§ **Text**
+++

For the three months ended March 31, 2026, $28.2 million of cash was provided by operating activities. This was driven by a lower net income for the period, larger accruals of accounts payable, a larger accounts receivable balance, and a larger income tax payable accrual. This was partially offset by lower stock-based compensation, higher depreciation and amortization, and contract assets being utilized. For the three months ended March 31, 2025, $29.4 million of cash was provided by operating activities.
Our working capital at March 31, 2026 was $24.9 million compared to $57.6 million at December 31, 2025. The decrease was driven primarily by decreases in cash and cash equivalents, accounts receivables and contract assets, partially offset by decreases in accounts payable, deferred revenue, and short-term income taxes payable.
Investing Activities
Changes in cash flows from investing activities primarily relate to purchases of property and equipment, capitalized software activities, and activity in connection with acquisitions. We expect to continue to purchase property and equipment to support the growth of our business as well as to continue to invest in our infrastructure and activity in connection with potential acquisitions.
For the three months ended March 31, 2026, net cash used in investing activities was $37.8 million, compared to net cash used in investing activities of $1.6 million for the three months ended March 31, 2025. Cash used in investing activities primarily consisted of cash paid for the acquisition of Build38 and, to a lesser extent, additions to property and equipment.
Financing Activities
Changes in cash flows from financing activities primarily relate to dividends paid, payment of debt issuance costs, purchases of common stock under our share repurchase program (when applicable) and tax payments for restricted stock issuances.
Cash of $11.4 million used in financing activities during the three months ended March 31, 2026 was attributable to dividends paid, cash paid for share repurchases, and tax payments for stock issuances. Cash of $5.9 million used in financing activities during the three months ended March 31, 2025 was attributable to tax payments for stock issuances and cash paid for the holdback component of a prior year acquisition.

+++

§ **What the task requires**
According to the text on cash flows, what was the working capital at March 31, 2026?

§ **Study material**
+++

First-principles data

r²SCAN+rVV10 gives Y$_{5}$SiBi$_{2}$ [#62] a net spin moment (with spin-orbit coupling) of 1.04 μB per formula unit.

r²SCAN predicts that Sr2CdO2Br2 [C2/m] has a nearest neighbours (Cd–O) of 2.03 Å, a nearest neighbours (Sr–O) of 2.40 Å and a nearest neighbours (Cd–Br) of 3.15 Å.

r²SCAN predicts that Ti3CrIr2 [Cmmm] has an absorption of a small sphere in water (400 to 700 nm) of 9.6 μm²/μm³ and an absorption of a small sphere in water (700 to 1350 nm) of 2.5 μm²/μm³.

r²SCAN+U+rVV10 predicts that Hg3MoF6 [C2/m] has a site moments (Mo) of 0.53 μB.

r²SCAN predicts that Zr$_{4}$AuInC$_{2}$ [#187] has a calculated band gap of 0.00 eV.

r²SCAN gives Y$_{11}$Al$_{2}$Ge$_{8}$ [#139] a nearest neighbours (Al–Al) of 2.65 Å, a nearest neighbours (Ge–Ge) of 2.76 Å and a nearest neighbours (Y–Ge) of 2.76 Å.

r²SCAN gives A15 Nb3Os [Pm-3n] an elastic constant (C11) of 434 GPa, an elastic constant (C12) of 138 GPa and an elastic constant (C44) of 68.3 GPa.

r²SCAN+rVV10 gives ordered In$_{0.75}$Al$_{0.25}$Sb [#121] a bulk modulus of 49 GPa.

r²SCAN predicts that Na$_{2}$Ba$_{6}$Cr$_{2}$Ru$_{2}$O$_{17}$ [#194] has an electron mass (in the ab plane) of 7.7 m_e.

r²SCAN+rVV10 gives Ba$_{2}$LaTe$_{3}$ [#12] a field gradient Vzz (La) of 0.48 ×10²¹ V/m², a field gradient's asymmetry (La) of 0.45, a quadrupole coupling size (La) of 2.40 MHz and a highest NQR line (La) of 0.504 MHz.

r²SCAN+rVV10 predicts that ZnMnIn$_{4}$S$_{8}$ [#8] has an electron mass (along b) of 0.21 m_e, an electron mass (at 5° from c) of 0.22 m_e and an electron mass (at 5° from the normal to the bc plane) of 0.24 m_e.

r²SCAN+rVV10 shifted to the HSE06 gap gives C13H11BrO5 [P-1] a refractive index at 589 nm (at 27° from c) of 1.56, a refractive index at 589 nm (at 16° from a) of 1.82 and a refractive index at 589 nm (nearly perpendicular to the ac plane) of 2.14.

r²SCAN+rVV10 gives C$_{20}$H$_{28}$Na$_{2}$O$_{26}$Zn [#12] a mean electron effective mass of 6.20 m_e.

r²SCAN predicts that Gd$_{4}$Si$_{3}$S$_{12}$ [#14] has an other spins edge below the valence band top of 0.06 eV and an other spins edge above the conduction band bottom of 0.05 eV.

r²SCAN shifted to the HSE06 gap gives Na$_{3}$ScTi$_{2}$Se$_{6}$ [#12] a refractive index at long wavelengths of 2.59, an electronic permittivity of 6.73, a refractive index at 589 nm of 3.19, a birefringence at long wavelengths of 0.378, a birefringence at 589 nm of 1.172 and an onset of direct absorption at 1 per μm of 1.96 eV.

r²SCAN predicts that Tb$_{2}$OsB$_{6}$ [#55] has a mean interband ε2 from 800 to 2500 nm of 12.

r²SCAN+rVV10 gives Sr$_{2}$GaBi$_{4}$ [#139] a unscreened plasma energy of free electrons of 6.09 eV, a least unscreened plasma energy over polarisations of 2.49 eV, a lowest plasmon of 11.52 eV, a plasmonic quality −ε1/ε2 at 633 nm of 0.97, a sunlight absorbed by an opaque piece of 27 % and a daylight through a 10 nm film of 32 %.

r²SCAN gives Dy$_{3}$Pd$_{2}$Ga$_{9}$ [#71] a colour CIELAB (L*) of 83, a colour CIELAB (a*) of -1, a colour CIELAB (b*) of 3 and a colour CIELAB (C*) of 3.

r²SCAN predicts that SrLa$_{3}$Au$_{4}$ [#123] has a volume of 27.0 Å³/atom.

r²SCAN predicts that Dy$_{4}$RhIn [#216] has a nearest neighbours (Dy–Rh) of 2.80 Å, a nearest neighbours (In–In) of 3.18 Å and a nearest neighbours (Dy–In) of 3.23 Å.

r²SCAN predicts that Ca$_{2}$AuIn$_{7}$ [#115] has a plasma frequency of 4.34 eV, a rms Fermi velocity of 9.40 ×10⁵ m/s, a resistivity times mean free path of 25.5 ×10⁻¹⁶ Ω m², a lowest plasma frequency of 2.26 eV, a highest plasma frequency of 5.07 eV and a resistivity times mean free path along best axis of 18.9 ×10⁻¹⁶ Ω m².

r²SCAN gives ordered Ba$_{0.75}$Ca$_{0.25}$Ag [#123] a permittivity at 633 nm (ε1) of 2.4 and a permittivity at 633 nm (ε2) of 8.1.

r²SCAN+rVV10 predicts that Sr$_{2}$ZnO$_{2}$Br$_{2}$ [#139] has an electron mass (in the ab plane) of 0.32 m_e and an electron mass (along c) of 0.73 m_e.

r²SCAN+U predicts that Ni$_{2}$V$_{2}$O$_{7}$ [#14] has a largest spin moment within a sphere of 1.69 μB and a best other order less best altermagnet of -0.8 meV per magnetic atom.

r²SCAN+rVV10 gives NiVSe$_{3}$ [#40] a resistivity times mean free path along worst axis of 92.9 ×10⁻¹⁶ Ω m².

r²SCAN predicts that ZrNbSb [#62] has a formation energy of -0.62 eV/atom.

r²SCAN+rVV10 predicts that InSiTe [#166] has a mean Bader charge (In) of 0.63 e, a mean Bader charge (Si) of -0.07 e and a mean Bader charge (Te) of -0.56 e.

r²SCAN+rVV10 predicts that MgSn$_{2}$Bi [#11] has a density of 7.20 g/cm³.

r²SCAN predicts that La2MgNbO6 [R-3] has a hole mass (in the ab plane) of 8.3 m_e and a hole mass (along c) of 9.4 m_e.

r²SCAN predicts that Pd$_{3}$Bi$_{2}$Se$_{2}$ [#199] has a mean Bader basin volume (Pd) of 18.7 Å³, a mean Bader basin volume (Bi) of 25.1 Å³ and a mean Bader basin volume (Se) of 24.1 Å³.

r²SCAN predicts that BaSrAgGe [#216] has a unscreened plasma energy of free electrons of 3.57 eV, a lowest plasmon of 8.93 eV, a sunlight absorbed by an opaque piece of 52 %, a daylight through a 10 nm film of 28 % and a mean interband ε2 from 800 to 2500 nm of 8.4.

r²SCAN gives BaTiO$_{3}$ [#11] an electron mass (along b) of 1.4 m_e, an electron mass (at 20° from a) of 5.0 m_e and an electron mass (at 20° from the normal to the ab plane) of 10 m_e. In the lab, BaTiO3 (P4mm) shows an electron mass of 6.5 m_e.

+++

§ **Result below**
$24.9 million